:: Task to carry out ::
Use the paper on chord embeddings to answer these:
(a) What kind of files did the authors collect to get chord sequences?
(b) Which paper proposed the model they implemented?
(c) In the word2vec model, where do words with similar meaning lie in relation to each other in the embedding space?
START Passage
Richard Godden

[email protected]

Yogesh Garg

[email protected]


Recent analysis of state of the art neural networks trained to transcribe music from audio[1] show that they do little better than learning the exact combinations of notes in a chord. Chords constructed of even two notes that the network hasn’t seen together are almost always misclassified. We theorise that this is because the representations of notes and chords hold no semantic meaning. Inspired by models used widely in natural language processing we experiment whether embeddings of chords using skip-gram models hold semantic meaning for songs.

1. Introduction

Inspired by the good results skip-gram embeddings for words have obtained in a variety of natural language processing tasks we decided to explore whether similar methods to obtain chord embeddings would improve a variety of tasks within the music space. Theoretically these embeddings provide semantic meaning to the representations of chords and could be useful to do a wide variety of tasks including genre classification and transcription. We collected a large dataset of midi files and extracted the chord sequence from them. We implemented a model proposed in the paper chord2vec[2] to learn embeddings. We then experimented to see if those embeddings were useful to train a classifier to predict the genre of a piece of music. We conclude that the embeddings were not useful for the task. We suggest possible reasons for this and what the next steps could be to investigate further.

2. Related work

The word2vec[3] model has been used extensively and very successfully for a wide variety of tasks within natural language processing. The model learns embeddings for words by training to predict the current word vector embedding in a sequence of words from the embeddings of the words that surround that word. This encourages the structure of the sequence of words to be reflected in the space of embeddings. A result is that words with similar meaning are close to each other in the embedding space and certain vector arithmetic can be performed on word representations that display semantic meaning.
END Passage
START Source information
Relaxed structures: P-3m1 Ta2C(0001) on Fm-3m TiC(100)

8 cells of Ta2C(0001) on 7 of TiC(100), with [11-20] along [011]; the film is strained by −0.4% and −1.4% in the plane and +0.7% along its normal. The learned potential PET-MAD placed the film on the substrate, for up to three pairs of terminations. DFT then relaxed up to 6 Å on each side of the interface, with the rest of the substrate held and the rest of the film rigid, and the same atoms of each slab alone.

The strained slab of P-3m1 Ta2C(0001) alone (24 C and 48 Ta atoms), relaxed in r2SCAN+rVV10:
72
Lattice="3.0589 0 0 0 21.4123 0 0 0 25.6" pbc="T T F"
Ta 1.529 1.53 6.59
Ta 3.058 4.206 6.59
Ta 1.529 6.883 6.59
Ta 3.058 9.559 6.59
Ta 1.529 12.236 6.59
Ta 3.059 14.912 6.59
Ta 1.529 17.589 6.59
Ta 3.058 20.265 6.59
C 3.058 0.64 7.825
C 1.529 3.316 7.825
C 3.059 5.993 7.825
C 1.529 8.669 7.825
C 3.058 11.346 7.825
C 1.529 14.022 7.825
C 3.058 16.699 7.825
C 1.529 19.375 7.825
Ta 3.059 2.425 9.073
Ta 1.529 5.102 9.073
Ta 3.058 7.778 9.073
Ta 1.529 10.455 9.073
Ta 3.058 13.132 9.073
Ta 1.529 15.808 9.073
Ta 3.058 18.485 9.073
Ta 1.529 21.161 9.073
Ta 1.529 1.504 11.536
Ta 0 4.18 11.536
Ta 1.529 6.857 11.536
Ta 0 9.534 11.536
Ta 1.529 12.21 11.536
Ta 0 14.887 11.536
Ta 1.529 17.563 11.536
Ta 0 20.24 11.536
C 3.058 0.612 12.8
C 1.529 3.289 12.8
C 3.058 5.965 12.8
C 1.529 8.642 12.8
C 3.058 11.318 12.8
C 1.529 13.995 12.8
C 3.058 16.672 12.8
C 1.529 19.348 12.8
Ta 0.001 2.396 14.066
Ta 1.531 5.073 14.066
Ta 0.001 7.749 14.066
Ta 1.531 10.426 14.066
Ta 0.001 13.102 14.066
Ta 1.531 15.779 14.066
Ta 0.001 18.455 14.066
Ta 1.531 21.132 14.066
Ta 1.532 1.499 16.486
Ta 0.003 4.175 16.486
Ta 1.532 6.852 16.486
Ta 0.003 9.528 16.486
Ta 1.532 12.205 16.486
Ta 0.003 14.881 16.486
Ta 1.532 17.558 16.486
Ta 0.003 20.235 16.486
C 0.004 0.607 17.75
C 1.533 3.284 17.75
C 0.004 5.96 17.75
C 1.533 8.637 17.75
C 0.004 11.313 17.75
C 1.533 13.99 17.75
C 0.004 16.667 17.75
C 1.533 19.343 17.75
Ta 0.004 2.392 19.031
Ta 1.533 5.068 19.031
Ta 0.004 7.745 19.031
Ta 1.533 10.421 19.031
Ta 0.004 13.098 19.031
Ta 1.533 15.775 19.031
Ta 0.004 18.451 19.031
Ta 1.533 21.128 19.031
Relaxed structures: Mn2Cu3

A uniaxial stress strained Mn2Cu3 along [100]. Positive strain is tensile. The atoms and the rest of the lattice relaxed, so that the only stress is the imposed one.

Mn2Cu3 (I4/mmm), spin-polarized, relaxed in PBEsol (VASP):
{"group": "I4/mmm", "cell": {"a": 2.998, "c": 13.663}, "sites": [["Cu", "2a", 0, 0, 0], ["Cu", "4e", 0, 0, 0.2023], ["Mn", "4e", 0, 0, 0.3969]]}

Mn2Cu3 (I4/mmm), -1% uniaxial strain along [100], spin-polarized, relaxed in PBEsol (VASP):
{"group": "Immm", "cell": {"a": 2.968, "b": 3.03, "c": 13.652}, "sites": [["Cu", "2a", 0, 0, 0], ["Cu", "4i", 0, 0, 0.2023], ["Mn", "4i", 0, 0, 0.3969]]}

Mn2Cu3 (I4/mmm), -0.5% uniaxial strain along [100], spin-polarized, relaxed in PBEsol (VASP):
{"group": "Immm", "cell": {"a": 2.983, "b": 3.014, "c": 13.66}, "sites": [["Cu", "2a", 0, 0, 0], ["Cu", "4i", 0, 0, 0.2023], ["Mn", "4i", 0, 0, 0.3969]]}

Mn2Cu3 (I4/mmm), +0.5% uniaxial strain along [100], spin-polarized, relaxed in PBEsol (VASP):
{"group": "Immm", "cell": {"a": 2.983, "b": 3.013, "c": 13.662}, "sites": [["Cu", "2a", 0, 0, 0], ["Cu", "4i", 0, 0, 0.2023], ["Mn", "4i", 0, 0, 0.3969]]}

Mn2Cu3 (I4/mmm), +1% uniaxial strain along [100], spin-polarized, relaxed in PBEsol (VASP):
{"group": "Immm", "cell": {"a": 2.968, "b": 3.028, "c": 13.658}, "sites": [["Cu", "2a", 0, 0, 0], ["Cu", "4i", 0, 0, 0.2023], ["Mn", "4i", 0, 0, 0.3969]]}

Mn2Cu3 (I4/mmm), +1% uniaxial strain along [100], other dimensions held, spin-polarized, relaxed in PBEsol (VASP):
{"group": "Immm", "cell": {"a": 2.998, "b": 3.028, "c": 13.663}, "sites": [["Cu", "2a", 0, 0, 0], ["Cu", "4i", 0, 0, 0.2023], ["Mn", "4i", 0, 0, 0.3968]]}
END Source information
:: Exercise response ::
(a) Midi files.
(b) chord2vec.
(c) Close to each other.